The single customs territory would cover all goods except fishery products, the agreement says, and will “include the corresponding level playing field commitments and appropriate enforcement mechanisms to ensure fair competition between the EU27 and the UK”.

There would necessarily be extra non‑customs checks on some types of goods passing between Northern Ireland and the rest of the UK, which will not please the Democratic Unionist party.

On exiting the backstop, the agreement says that if “either side considers the backstop is no longer necessary, it can notify the other” setting out its reasons.

Brexiters have consistently argued that Britain must be able to exit any all‑UK customs union as and when it wants to be able to pursue free‑trade deals around the world.

The Need for a Working Class Response

Thus, at the moment none of the options can possibly satisfy the British bourgeoisie.
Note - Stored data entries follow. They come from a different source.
r²SCAN+rVV10 and r²SCAN predicts that α-GeTe (R3m) has a longitudinal e_max of 2.75 C m⁻², a highest longitudinal piezoelectric charge constant d of 78.8 pC/N, a max. shear d coefficient of 155 pC/N, a magnitude of the piezoelectric charge constant under hydrostatic pressure of 30.6 pC/N, a maximum longitudinal g coefficient of 120 mV m/N and a square of the maximum thickness-mode electromechanical coupling factor of 17.3 %.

Calculated properties

r2SCAN predicts that Co₃NiAlSi₃ (#6) has a shear modulus G of 105 GPa and a Young's modulus of 264 GPa.
r2SCAN predicts that PtTi₁₅O₃₂ (#115) has a shear modulus G of 62 GPa and a Young's modulus of 169 GPa.
r2SCAN+U predicts that Cu₃WO₆ (#205) has a shear modulus G of 60 GPa and a Young's modulus of 157 GPa.
r2SCAN+U predicts that Co7IrAs16O48 (C2/m) has a shear modulus G of 85 GPa and a Young's modulus of 218 GPa.
r2SCAN+rVV10 gives KIn₃As₂Se₂ (#119) a shear modulus G of 16 GPa and a Young's modulus of 42 GPa.
r2SCAN predicts that CdSc₂S₄ thiospinel has a shear modulus G of 27 GPa and a Young's modulus of 72 GPa.
r2SCAN predicts that WRe4C3 (P-6m2) has a shear modulus G of 286 GPa and a Young's modulus of 699 GPa.
r2SCAN predicts that Zr24O7N20 (P-31m) has a shear modulus G of 95 GPa and a Young's modulus of 233 GPa.
r2SCAN predicts that Sc₂Hf₇N₁₀ (#12) has a shear modulus G of 168 GPa and a Young's modulus of 406 GPa.
r2SCAN gives Bi₂W₄Se₅S₃Br₃Cl₃ (#143) a shear modulus G of 11 GPa and a Young's modulus of 28 GPa.
r2SCAN predicts that Mg₂₅Al₂O₂₈ (#166) has a shear modulus G of 128 GPa and a Young's modulus of 306 GPa.
r2SCAN gives LiHf₂ZrOs₂Ir₃Al₂Si (#44) a shear modulus G of 109 GPa and a Young's modulus of 279 GPa.
r2SCAN gives Ca₂Cu₃Be₄Al₃ (#65) a shear modulus G of 63 GPa and a Young's modulus of 154 GPa.
r2SCAN+rVV10 predicts that HgBeTe₂ (#122) has a shear modulus G of 23 GPa and a Young's modulus of 61 GPa.
r2SCAN predicts that NaSr₄GdYAl(BO₃)₆ (#1) has a shear modulus G of 43 GPa and a Young's modulus of 110 GPa.
r2SCAN predicts that ordered NiGe₀.₄Si₀.₆ (#14) has a shear modulus G of 79 GPa and a Young's modulus of 204 GPa.
r2SCAN predicts that Ta₃Pt₂B₄ (#71) has a shear modulus G of 161 GPa and a Young's modulus of 410 GPa.
r2SCAN+U gives pyrophanite (MnTiO₃) a shear modulus G of 69 GPa and a Young's modulus of 183 GPa.
r2SCAN predicts that Zr16O7N17 (P1) has a shear modulus G of 96 GPa and a Young's modulus of 251 GPa.
r2SCAN+U predicts that Fe₈TiO₁₄ (#146) has a shear modulus G of 88 GPa and a Young's modulus of 231 GPa.
r2SCAN+rVV10 predicts that CaMgCd₂S₄ (#7) has a shear modulus G of 12 GPa and a Young's modulus of 33 GPa.
r2SCAN gives ordered Mg₀.₇₅Zn₀.₂₅In₂S₄ (#10) a shear modulus G of 29 GPa and a Young's modulus of 76 GPa.
r2SCAN predicts that Bi₈Sc₇Ir(BO₃)₁₆ (#148) has a shear modulus G of 63 GPa and a Young's modulus of 167 GPa.
r2SCAN gives ZnAl₂SiP₄ (#121) a shear modulus G of 55 GPa and a Young's modulus of 137 GPa.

May’s deal has received lukewarm support from the City of London and the bosses’ organization, the CBI, but only on the basis that it is the “least bad” option. Few want to crash out of the EU without a deal. Another referendum would cause more political upheaval, while a complete reversal of the Brexit decision would hand power back to Britain’s economic rivals; the terms for returning to the EU might be worse than they are now.

All of these “choices” must be seen in the context of the global crisis of capitalism and increasing national rivalries. None of the bourgeois parties (whether established parties or populists) can offer a solution that will benefit the working class in any way whatsoever. Any notion that the economic integration or unification of Europe through EU state institutions could serve as the basis for socialism, or alternatively, that there could be a “socialist Brexit” is nothing but rank opportunism. Now more than ever the British working class needs to develop its own class perspective in solidarity with the working class across Europe and beyond. Only then can we benefit from the confusion and discord among our enemies.

The only way out of the Brexit maze is to burn it down, along with the rest of capitalism!